“The team members were very tolerant”: social interactional ideologies and power in an intercultural context

Article / Journal
Author(s) / editor(s):
Melisa Stevanovic
,
Milene Mendes de Oliveira
Year: 2025
Language(s): English
Abstract:
Speakers may resort to different inferences and expectations in intercultural encounters. These expectations are influenced by speakers’ socialization processes in speech communities and networks, as well as by the local interactional demands and power dynamics in the communicative situation. While interactional sociolinguistic studies have unveiled intercultural mismatches in how contextualization asymmetries operate in the here-and-now of interaction, less attention has been given to speakers’ normative expectations of good and bad social encounters, as reflected in retrospective accounts of interactional experiences. This article uses critical discursive psychology to examine social interactional ideologies, as German and Chinese students (home and exchange students, respectively) reflect on their experiences in a virtual intercultural game.
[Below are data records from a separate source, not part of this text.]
Estimates, from a fitted model

For each compound: ML-estimated a-axis lattice constant [Å]; ML-estimated average volume per atom [Å³]
TbFeAs2O8 [I41/amd] is 7.87 12.89
La3Mn4As4O2 [I4/mmm, #139] is 4.149 19.67
NbMnSn [P63/mmc] is 5.807 17.39
CdPTe3 [R-3, #148] is 7.04 30.1
EuPdP [P63/mmc] is 4.247 20.4
TmVGe [P4/nmm, #129] is 3.949 18.87
SrNdGe [P6/mmm, #191] is 4.649 30.1
KYSe2 [R-3m, #166] is 4.179 28.6
SrGd2PtO5 [P4/mbm, #127] is 6.86 13.81
Co2.85Ni0.15O4 [Fd-3m] is 8.53 9.39
elpasolite Br6Cs2LiY is 10.68 33.9
Rb6NbP3O [P213, #198] is 10.53 31.9
Eu6MoO12 [R-3, #148] is 9.84 14.08
Ir0.8Cu0.2O2 [P42/mnm, #136] is 5.167 10.64
BiCrSe [P213, #198] is 6.70 23.4
Cs13V4Br3N10 [Fm-3m] is 9.60 28.9
La2.94Ce0.06Pt4 [R-3] is 14.09 22.9
BeSe3F [R-3, #148] is 8.99 21.0
GeAl [Pm-3m] is 4.622 18.81
ErNbO4 (erbium niobate) [Fm-3m, #225] is 5.871 12.18
La6PrSn6 [P6/mmm, #191] is 8.18 31.9
K5CeMn2C12O24 [Pn-3] is 12.04 13.78
Na2TiMoO6 [R-3, #148] is 5.513 11.92
Mg2.97Mn1.01N0.912Nb0.038O0.07 [Pm-3m, #221] is 5.051 14.82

As an analytical tool, we use the notion of “interpretative repertoires,” i.e., culturally shared ways to construct generally recognizable versions of objects. Our analysis of reflection reports written by the game players shows repertoires addressing ideal behaviors and ideal group features, which tend to place the German students in a more favorable position than the Chinese students. We discuss how local and historical power dynamics are blended in the repertoires and point to the need to critically engage with the social interactional ideologies that exist – but often go unnoticed – in intercultural settings.